TASK REQUIREMENTS:
In one to three sentences, please explain why, according to the text below on party primaries and the el-Rufai case, the quality of leadership remains abysmal despite an efficient electoral process.

READING TEXT:

-- Opening Marker --

Democracy, as we have learned elsewhere, is not only about the freedom to vote. It is about the freedom to choose among candidates who emerge through transparent, competitive processes that reflect the will of the people. And until we come to terms with that reality, our elections will remain elaborate rituals that change very little. We will continue to marvel at the efficiency of our electoral process while wondering why the quality of leadership remains abysmal. The answer, uncomfortable as it may be, is that we are already complicit in the fraud, validating at the polls what was imposed in the primaries.
What is needed is a fundamental rethinking of how we regulate political parties. There must be enforceable standards for the conduct of primaries. And citizens, particularly party members, must be empowered to challenge impositions without fear of victimization. Until our political parties internalize this truth, we will remain trapped in a cycle where the promise of democracy is perpetually deferred.
El-Rufai and the Rule of Law
The only ‘defence’ you hear from officials of the current administration when you broach the issue of how critical state institutions and the courts are being weaponised to hold former Kaduna State Governor, Nasir el-Rufai perpetually in jail is whataboutery: ‘Did he not do the same to others?’ While one should not condone whatever el-Rufai may have done to others in the past—and he has a sordid record on that score with the El-Zakzaky saga a prime example—when those who superintend the temple of justice become tools for an individual to be recycled across courts by prosecutors who evidently just want to keep that person in custody, we are on a slippery slope as a nation.
At face value, El-Rufai has been granted bail in the sum of N100 million. But before he can perfect the bail, he must obtain a surety who resides in either the Maitama or Asokoro districts of Abuja who in turn must deposit the original Certificate of Occupancy of a landed property at the court registry. The surety must be a federal civil servant not below Grade Level 17 and must provide evidence of salary payments for at least three months, authenticated by a letter from the manager of a bank within the jurisdiction of the court. The court further ordered the surety to be deposed to an affidavit of means, enter into a bail bond, and submit a recent passport photograph to the court registry. The court also directed that a verification letter from the surety’s immediate department be submitted, alongside a tax clearance certificate covering the last six months. El-Rufai must also submit a letter of attestation from the Chairman of the Kaduna State Traditional Council.

-- Closing Marker --

DATASET:
-- Opening Marker --

DFT results

Sr2AsI [R-3m] (+1.5% strain applied along the [1-100] axis) was studied in GLLB-SC, where its theoretical minimum direct band gap equals 3.361 eV.
Within DFT-PBEsol, VNbMoP3 [R3] (+0.8% biaxial strain in the (0001) plane) is found to have a DOS within ~0.2 eV of EF of 0.484 states/eV per atom, a strain energy Es of 1.400 meV atom⁻¹ and an average in-plane stress (tensile positive) of 2.133 GPa.
Within DFT-r2SCAN, Fe2CoSi (iron cobalt silicide) [C2/m] is found to have a net magnetic moment μ of 1.5 μ_B/atom. Experimentally, Fe2CoSi (F-43m) has a saturation moment per atom of 1.22 μB (polycrystal, 5 K, SQUID magnetometry at 5 T).
Within DFT-r2SCAN, Li2Nb2Se3S [P3m1] (+3% uniaxial deformation along [11-20], cell otherwise fixed) is found to have a lowest q = 0 optical phonon frequency ν_opt (minus sign if imaginary) of 44.45 cm⁻¹.
the Zr-Pd-Li-Ag compound Zr4Pd4Li3Ag [Imm2] was studied in PET-OMat-S (machine-learned potential), where its Debye temperature ΘD from the average sound velocity equals 266.2 K.
Pb4CdSTe4 [R-3m] was studied in optB86b-vdW, where its theoretical VBM–CBM gap equals 0.5 eV.
Rb2Li2ThO4 (rubidium lithium thorium oxide) [C2/m] ((010) plane strained biaxially by +1.5%) was studied in DFT-PBEsol, where its atomic volume equals 16 Å^3/atom.
Within PET-OMat-S (machine-learned potential), Hf2CrPd [Fm-3m] is found to have an arithmetic mean of the Voigt and Reuss shear moduli of 47.31 GPa, an E_VRH of 128.6 GPa, a C11 of 211.1 GPa, a C12 of 122.0 GPa, a C44 of 49.21 GPa and a Poisson's ratio (Voigt–Reuss–Hill average) of 0.359.
Al2S3 (dialuminum trisulfide) [C2/m] (-3% biaxial strain in (001), no Poisson relaxation) was studied in MACE-MPA-0+D3(BJ) (machine-learned potential), where its strain energy Es equals 17.55 meV atom⁻¹ and its average in-plane stress (tensile positive) equals -4.581 GPa.
the Ca-La-Pt-Cu compound CaLaPtCu [P3m1] was studied in PET-OMat-S (machine-learned potential) (remark: without LO-TO splitting), where its top zone-centre optical mode equals 195 cm⁻¹.
Within DFT-HSE06, the Hf-Sc-Ta compound HfScTa4 [F-43m] is found to have a lowest q = 0 optical phonon frequency ν_opt (minus sign if imaginary) of -98.58 cm⁻¹.
Within optB88-vdW, the Al-Ru-Pd compound Al2RuPd [Fm-3m] is found to have a DOS within ~0.2 eV of EF of 0.369 states/eV per atom.
Within DFT-HSE06, ilmenite TiFeO3 is found to have a net magnetic moment μ of 0.8 μ_B/atom.
Within DFT-r2SCAN, TlMgBiBr6 [P312] is found to have an electron band mass of 1.01 m_0.
Within TPSSh, Sc3InO6 (scandium indium oxide) [R-3] is found to have a theoretical VBM–CBM gap of 5.0 eV.
Within DFT-PBEsol, TeO2 [Fdd2] (+3% biaxial strain in the (001) plane) is found to have a static dielectric constant of 23. In the lab, unstrained TeO2 (P41212) shows a static permittivity of 23.44 (single crystal).
Al2Ga2TeSSe4 [Pm] was studied in HSE06+D3(BJ), where its bulk modulus K equals 47 GPa.
Within DFT-PBEsol, BeAg2TiSe4 (beryllium silver titanium selenide) [I-4] (under 1 GPa pressure) (remark: without LO-TO splitting) is found to have a top zone-centre optical mode of 471 cm⁻¹.
Sr2Ir [Fm-3m] was studied in DFT-PBEsol, where its bulk modulus K equals 42 GPa.
InGa2AlSb4 (indium gallium aluminum antimonide) [P-42m] was studied in DFT-HSE06, where its atomic volume equals 30 Å^3/atom.
Cs2SiS3 [C2/m] (-1.5% strain applied along the [010] axis) was studied in PET-OMAD-S (machine-learned potential), where its atomic volume equals 32 Å^3/atom.
ZnAl2B6 (zinc aluminum boride) [P6/mmm] was studied in PET-OMat-S (machine-learned potential), where its bulk modulus K equals 178 GPa.
Within N12, Zr2Cu3Si [R-3m] (remark: doubtful) is found to have an atomic volume of 15 Å^3/atom.
NaSbSe2 [R3m] was studied in DFT-PBEsol, where its theoretical VBM–CBM gap equals 0.3 eV. In experiments on NaSbSe2 (Fm-3m), the band gap is 1.3 eV (298 K, approximate).
Within WC, IrSb2 [Fm-3m] is found to have a DOS within ~0.2 eV of EF of 0.486 states/eV per atom and an average Fermi velocity of 7.015 10⁵ m/s.
Within DFT-r2SCAN, Mg3Hf4Zr2 [P-1] (at 2 GPa) is found to have a lowest q = 0 optical phonon frequency ν_opt (minus sign if imaginary) of 81.75 cm⁻¹.
VSn3S5Se3 [Pm] was studied in DFT-HSE06, where its net magnetic moment μ equals 0.1 μ_B/atom.
Sr2YAlAg2Se6 [Cm] was studied in DFT-PBEsol, where its density equals 5.714 g/cm3, its mean nearest-neighbor separation equals 2.694 Å, its lattice parameter along the a axis equals 17.46 Å, its lattice parameter b equals 3.979 Å, its length of lattice vector c equals 8.458 Å and its lattice angle β of the conventional cell equals 104.0 deg.
MgHgSn2As3P [P1] (+2.25% biaxial strain in (001), no Poisson relaxation) was studied in DFT-HSE06, where its theoretical minimum direct band gap equals 0.406 eV, its strain energy Es equals 10.32 meV atom⁻¹ and its average in-plane stress (tensile positive) equals 2.600 GPa.
ZnCd4SSe4 [Imm2] was studied in r2SCAN+D4 (remark: doubtful), where its direction-averaged optical dielectric constant equals 6.357 and its direction-averaged n(0) equals 2.521.
Within DFT-r2SCAN, MgBe5S2Te4 [P3m1] (+1.5% uniaxial strain along [0001]) is found to have an atomic volume of 22 Å^3/atom.
Within BEEF-vdW, Sb2CrO2Te3 [I4/mmm] is found to have a DOS within ~0.2 eV of EF of 0.564 states/eV per atom, a spin polarisation near the Fermi level of 13.63 % and a maximum spin magnetic moment on a single atom of 3.266 μB.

-- Closing Marker --

ANSWER FOR THIS EXERCISE:
The quality of leadership remains abysmal because citizens are already complicit in the fraud. At the polls, they validate what was imposed in the primaries.